In a conference call with Wall Street analysts, Vought CEO Elmer Doty was very candid about some of the issues facing the company as it took on the task of designing and building major structures for the 787.
The Seattle Times, which had earlier broken a story that Boeing had assigned a senior executive to directly oversee Vought's work on the 787 and 747-8 programs, ran a detailed account of Doty's comments.
Doty acknowledged that Vought was "among the riskiest, if not the riskiest, of the (airplane) structure producers" in terms of its ability to perform as expected by Boeing.
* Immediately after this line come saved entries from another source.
| compound | symmetry | functional | result |
|---|---|---|---|
| RhZn2 | I41/amd | r2SCAN | field gradient Vzz (Rh) 5.20 ×10²¹ V/m²; field gradient's asymmetry (Rh) 0.17 |
| Ba3Pt4In4 | Immm | r2SCAN | field gradient Vzz (In) -8.05 ×10²¹ V/m²; field gradient's asymmetry (In) 0.34; quadrupole coupling size (In) 150 MHz; highest NQR line (In) 24.8 MHz |
| La3Fe2Cu2Si4 | Immm | r2SCAN | field gradient Vzz (Fe) 0.90 ×10²¹ V/m²; field gradient's asymmetry (Fe) 0.28; field gradient Vzz (Cu) 6.53 ×10²¹ V/m²; field gradient's asymmetry (Cu) 0.36; quadrupole coupling size (Cu) 34.8 MHz; highest NQR line (Cu) 17.8 MHz |
| La4Pd3Si | Pmm2 | r2SCAN | field gradient Vzz (Si) -2.05 ×10²¹ V/m²; field gradient's asymmetry (Si) 0.48 |
| Y4Cu2Ga5 | P2/m | r2SCAN | field gradient Vzz (Cu) 5.14 ×10²¹ V/m²; field gradient's asymmetry (Cu) 0.54; quadrupole coupling size (Cu) 27.4 MHz; highest NQR line (Cu) 14.3 MHz |
| V3MnRu2 | P4/mmm | r2SCAN | field gradient Vzz (Mn) 0.08 ×10²¹ V/m²; field gradient's asymmetry (Mn) 0.00; quadrupole coupling size (Mn) 0.640 MHz; highest NQR line (Mn) 0.192 MHz; field gradient Vzz (Ru) 0.36 ×10²¹ V/m²; field gradient's asymmetry (Ru) 0.00 |
| VNi6Ge | P4/mmm | r2SCAN | field gradient Vzz (V) 1.11 ×10²¹ V/m²; field gradient's asymmetry (V) 0.00; quadrupole coupling size (V) 1.39 MHz; highest NQR line (V) 0.298 MHz; field gradient Vzz (Ge) 0.97 ×10²¹ V/m²; field gradient's asymmetry (Ge) 0.00 |
| Fr2CuH3 | C2/c | r2SCAN | field gradient Vzz (Fr) 22.3 ×10²¹ V/m²; field gradient's asymmetry (Fr) 0.37; field gradient Vzz (Cu) 18.0 ×10²¹ V/m²; field gradient's asymmetry (Cu) 0.05; quadrupole coupling size (Cu) 95.9 MHz; highest NQR line (Cu) 48.0 MHz |
| CaAgSn2 | Cmcm | r2SCAN | field gradient Vzz (Ca) -1.01 ×10²¹ V/m²; field gradient's asymmetry (Ca) 0.82; quadrupole coupling size (Ca) 0.995 MHz; highest NQR line (Ca) 0.198 MHz; field gradient Vzz (Ag) -3.57 ×10²¹ V/m²; field gradient's asymmetry (Ag) 0.28 |
| ZrAuZn3 | P21/m | r2SCAN | field gradient Vzz (Zr) 2.66 ×10²¹ V/m²; field gradient's asymmetry (Zr) 0.22; quadrupole coupling size (Zr) 11.3 MHz; highest NQR line (Zr) 3.37 MHz |
| MoPd6Al | P4/mmm | r2SCAN | field gradient Vzz (Al) 0.01 ×10²¹ V/m² |
| RbLiBa2I6 | R3 | r²SCAN+rVV10 | field gradient Vzz (Rb) 1.32 ×10²¹ V/m²; field gradient's asymmetry (Rb) 0.00; quadrupole coupling size (Rb) 4.28 MHz; highest NQR line (Rb) 2.14 MHz; field gradient Vzz (Li) 0.00 ×10²¹ V/m² |
| Sr2YSbO6 | P21/c | r2SCAN | field gradient Vzz (Sb) 0.81 ×10²¹ V/m²; field gradient's asymmetry (Sb) 0.88; quadrupole coupling size (Sb) 10.7 MHz; highest NQR line (Sb) 2.88 MHz |
| In4Sb3As | P-43m | r²SCAN+rVV10 | field gradient Vzz (In) 0.68 ×10²¹ V/m²; field gradient's asymmetry (In) 0.00; quadrupole coupling size (In) 12.7 MHz; highest NQR line (In) 2.12 MHz; field gradient Vzz (Sb) -3.46 ×10²¹ V/m²; field gradient's asymmetry (Sb) 0.00 |
| MgPt | P4/mmm | r2SCAN | field gradient Vzz (Mg) 0.33 ×10²¹ V/m²; field gradient's asymmetry (Mg) 0.00; quadrupole coupling size (Mg) 1.60 MHz; highest NQR line (Mg) 0.480 MHz |
| TlTiVCl6 | C2/c | r²SCAN+U+rVV10 | field gradient Vzz (V) 0.43 ×10²¹ V/m²; field gradient's asymmetry (V) 0.13; quadrupole coupling size (V) 0.544 MHz; highest NQR line (V) 0.116 MHz |
| Tl2AuTaS4 | Fddd | r²SCAN+rVV10 | field gradient Vzz (S) 8.53 ×10²¹ V/m²; field gradient's asymmetry (S) 0.10; quadrupole coupling size (S) 14.3 MHz; highest NQR line (S) 7.17 MHz |
| PrBiCu2O2S2 | P4mm | r2SCAN | field gradient Vzz (Bi) -17.6 ×10²¹ V/m²; field gradient's asymmetry (Bi) 0.00; quadrupole coupling size (Bi) 179 MHz; highest NQR line (Bi) 29.9 MHz; field gradient Vzz (Cu) -2.28 ×10²¹ V/m²; field gradient's asymmetry (Cu) 0.30 |
| Cs4TlCa3Br12 | Im-3m | r²SCAN+rVV10 | field gradient Vzz (Ca) -0.194 ×10²¹ V/m²; field gradient's asymmetry (Ca) 0.00; quadrupole coupling size (Ca) 0.191 MHz; highest NQR line (Ca) 0.041 MHz |
| NiV2Se4S2 | C2/m | r²SCAN+rVV10 | field gradient Vzz (Ni) -7.32 ×10²¹ V/m²; field gradient's asymmetry (Ni) 0.32; quadrupole coupling size (Ni) 28.7 MHz; highest NQR line (Ni) 14.6 MHz; field gradient Vzz (V) 2.33 ×10²¹ V/m²; field gradient's asymmetry (V) 0.51 |
| Nd5Fe2B6 | R-3m | r2SCAN | field gradient Vzz (Fe) 5.25 ×10²¹ V/m²; field gradient's asymmetry (Fe) 0.16; field gradient Vzz (B) 0.49 ×10²¹ V/m²; field gradient's asymmetry (B) 0.03; quadrupole coupling size (B) 0.477 MHz; highest NQR line (B) 0.239 MHz |
| SrAc2H8 | Immm | r2SCAN | field gradient Vzz (Sr) 2.52 ×10²¹ V/m²; field gradient's asymmetry (Sr) 0.09; quadrupole coupling size (Sr) 18.6 MHz; highest NQR line (Sr) 3.09 MHz; field gradient Vzz (Ac) -10.2 ×10²¹ V/m²; field gradient's asymmetry (Ac) 0.49 |
| BaLa2VO5 | Immm | r²SCAN+U | field gradient Vzz (Ba) 11.7 ×10²¹ V/m²; field gradient's asymmetry (Ba) 0.40; quadrupole coupling size (Ba) 66.9 MHz; highest NQR line (Ba) 34.3 MHz; field gradient Vzz (La) -14.4 ×10²¹ V/m²; field gradient's asymmetry (La) 0.24 |
| SrLa7 | Fm-3m | r2SCAN | field gradient Vzz (Sr) 0.00 ×10²¹ V/m² |
| Ca2Ir2ZnAl | Ibam | r2SCAN | field gradient Vzz (Ca) 0.56 ×10²¹ V/m²; field gradient's asymmetry (Ca) 0.49; quadrupole coupling size (Ca) 0.555 MHz; highest NQR line (Ca) 0.116 MHz; field gradient Vzz (Zn) 1.02 ×10²¹ V/m²; field gradient's asymmetry (Zn) 0.37 |
| Ba2CuZn3 | Fmmm | r2SCAN | field gradient Vzz (Cu) 5.09 ×10²¹ V/m²; field gradient's asymmetry (Cu) 0.09; quadrupole coupling size (Cu) 27.1 MHz; highest NQR line (Cu) 13.6 MHz |
| Ba2TbReO6 | Fm-3m | r2SCAN | field gradient Vzz (Ba) -0.14 ×10²¹ V/m²; field gradient's asymmetry (Ba) 0.00; quadrupole coupling size (Ba) 0.794 MHz; highest NQR line (Ba) 0.397 MHz; field gradient Vzz (O) 1.99 ×10²¹ V/m²; field gradient's asymmetry (O) 0.13 |
| C16H22N2O20P4Zn3 | P-1 | r²SCAN+rVV10 | field gradient Vzz (N) 1.63 ×10²¹ V/m²; field gradient's asymmetry (N) 0.08; quadrupole coupling size (N) 0.806 MHz; highest NQR line (N) 0.622 MHz |
| YNiCu2Ga4 | R-3m | r2SCAN | field gradient Vzz (Y) 0.45 ×10²¹ V/m²; field gradient's asymmetry (Y) 0.00; field gradient Vzz (Ni) -2.22 ×10²¹ V/m²; field gradient's asymmetry (Ni) 0.00; quadrupole coupling size (Ni) 8.68 MHz; highest NQR line (Ni) 4.34 MHz |
| SrYInBr6 | P-31c | r²SCAN+rVV10 | field gradient Vzz (In) 0.80 ×10²¹ V/m²; field gradient's asymmetry (In) 0.00; quadrupole coupling size (In) 15.0 MHz; highest NQR line (In) 2.49 MHz; field gradient Vzz (Br) -8.79 ×10²¹ V/m²; field gradient's asymmetry (Br) 0.90 |
| TaCrB | Pnma | r2SCAN | field gradient Vzz (Ta) 3.65 ×10²¹ V/m²; field gradient's asymmetry (Ta) 0.76; quadrupole coupling size (Ta) 280 MHz; highest NQR line (Ta) 56.3 MHz; field gradient Vzz (Cr) 3.16 ×10²¹ V/m²; field gradient's asymmetry (Cr) 0.45 |
| CaCdSnO4 | Imma | r2SCAN | field gradient Vzz (Ca) -2.27 ×10²¹ V/m²; field gradient's asymmetry (Ca) 0.66; quadrupole coupling size (Ca) 2.24 MHz; highest NQR line (Ca) 0.458 MHz; field gradient Vzz (Cd) 11.3 ×10²¹ V/m²; field gradient's asymmetry (Cd) 0.41 |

Calculated properties

At the HSE06-D3(BJ)//r2SCAN+rVV10 level, the reaction O-H* + Ru(EtCp)2 → O-Ru(EtCp)* + EtCpH (Ru(EtCp)2 = bis(ethylcyclopentadienyl)ruthenium) at a full inhibitor layer of (diethylamino)trimethylsilane (bound by SiMe3(NEt2) + H* → SiC3H9* + C4H11N; 2.8 per nm²), less one molecule per cell, on a-SiO2 with a surface OH coverage of 4.1 per nm² (1.45 nm² supercell) (remark: not checked against measurements; one patch of a glass that a learned potential made; the slab has a lower form) shows a ΔE‡ relative to the separated reactants of 1.75 eV, a surface reaction barrier starting from the adsorbed state of 2.67 eV, a reaction energy from the separated reactants to the adsorbed products of 1.01 eV and a reaction energy to the fully separated products, referenced to the separated reactants of 2.01 eV. According to r2SCAN+rVV10, the reaction Ru(tmm)(CO)3 → Ru(tmm)(CO)2* + CO (Ru(tmm)(CO)3 = tricarbonyl(trimethylenemethane)ruthenium) at a full inhibitor layer of benzenethiol (bound by PhSH + NH2* → C6H5S* + NH3; 3.4 per nm²) on a-Si3N4 slab terminated by NH2 (4.3 nm⁻²) and NH (4.3 nm⁻²) (1.16 nm² supercell) (remark: not checked against measurements; a higher saddle may lie on the way; from a constrained structure, not a true saddle; its edge-sharing tetrahedra may be unusually reactive; one patch of a glass that a learned potential made; the slab has a lower form) has a ΔE‡ relative to the separated reactants of 2.59 eV, a surface reaction barrier starting from the adsorbed state of 3.09 eV and a transition-state destabilization by the inhibitor (positive if raised), inhibited minus uninhibited surface at their respective best sites of 1.67 eV. At the optB88-vdW//r2SCAN+rVV10 level, the reaction Zr(NMe2)4 → C8H23N4Zr* + H* (by C-H scission; Zr(NMe2)4 = tetrakis(dimethylamido)zirconium) at a full inhibitor layer of aniline (bound by aniline → C6H6N* + ½ H2; 2.0 per nm²) on clean W(110) (1.48 nm² supercell) (remark: not checked against measurements) shows a ΔE‡ relative to the separated reactants of -0.49 eV, a transition-state destabilization by the inhibitor (positive if raised), inhibited minus uninhibited surface at their respective best sites of 2.60 eV and a reaction energy from the separated reactants to the adsorbed products of -1.33 eV. At the optB88-vdW//r2SCAN+rVV10 level, the reaction Ru(C6H6)(chd) → C12H13Ru* + H* (by C-H scission; Ru(C6H6)(chd) = (benzene)(1,3-cyclohexadiene)ruthenium) at a full inhibitor layer of (dimethylamino)trimethylsilane (bound by SiMe3(NMe2) → SiC5H14N* + ½ H2; 1.9 per nm²), less one molecule per cell, on clean Ru(0001) (1.57 nm² supercell) (remark: not checked against measurements; a higher saddle may lie on the way) shows a ΔE‡ relative to the separated reactants of -1.65 eV, a surface reaction barrier starting from the adsorbed state of 0.10 eV and a transition-state destabilization by the inhibitor (positive if raised), inhibited minus uninhibited surface at their respective best sites of 0.81 eV. According to optB88-vdW//r2SCAN+rVV10, the reaction O-[C10H23Si]* + MoCl5 → O-MoCl4* + [C10H23Si]Cl at a full inhibitor layer of (dimethylamino)dimethyl(octyl)silane (bound by SiMe2(nOct)(NMe2) + H* → SiC10H23* + C2H7N; 2.7 per nm²), less one molecule per cell, on a-Al2O3 with a surface OH coverage of 7.2 per nm² (1.11 nm² supercell) (remark: not checked against measurements; an unconfirmed saddle; energies may be too low, as the slab itself rearranged; one patch of a glass that a learned potential made; the slab has a lower form) has a ΔE‡ relative to the separated reactants of 0.03 eV and a surface reaction barrier starting from the adsorbed state of 1.03 eV. According to rev-vdW-DF2//r2SCAN+rVV10, the reaction [C2H5O]* + HfI4 → I* + [C2H5O]HfI3 at a full inhibitor layer of ethanol (bound by EtOH + OH* → C2H5O* + H2O; 5.9 per nm²) on a-HfO2 with a surface OH coverage of 6.7 per nm² (1.19 nm² supercell) (remark: not checked against measurements; from a constrained structure, not a true saddle; one patch of a glass that a learned potential made; the products lie above the transition state) has a ΔE‡ relative to the separated reactants of 0.09 eV.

At the time major 787 work began early in 2006, Vought's ownership had just installed Doty to run the company which was in bad shape financially and had numerous production and quality problems.
Doty said things are looking up but the company has logistical, manufacturing and financial challenges ahead as it struggles to continue upgrading its other business sectors and meet its commitments to Boeing on the 787. He said Vought had asked for Boeing to send extra management help.
"Our challenges are logistical rather than technical," Doty insisted in a teleconference with financial analysts to discuss third-quarter earnings. "We've got a game plan that meshes with everyone else's and we think we can execute on it."
Vought builds the two rear-most sections of the 787 (open diagram above) at plant in Charleston, S.C. It also, in a joint venture with Italy's Alenia which manufactures the middle fuselage section, operates an adjacent plant where the two companies install wiring, plumbing and other parts into their sections and also components made in Japan.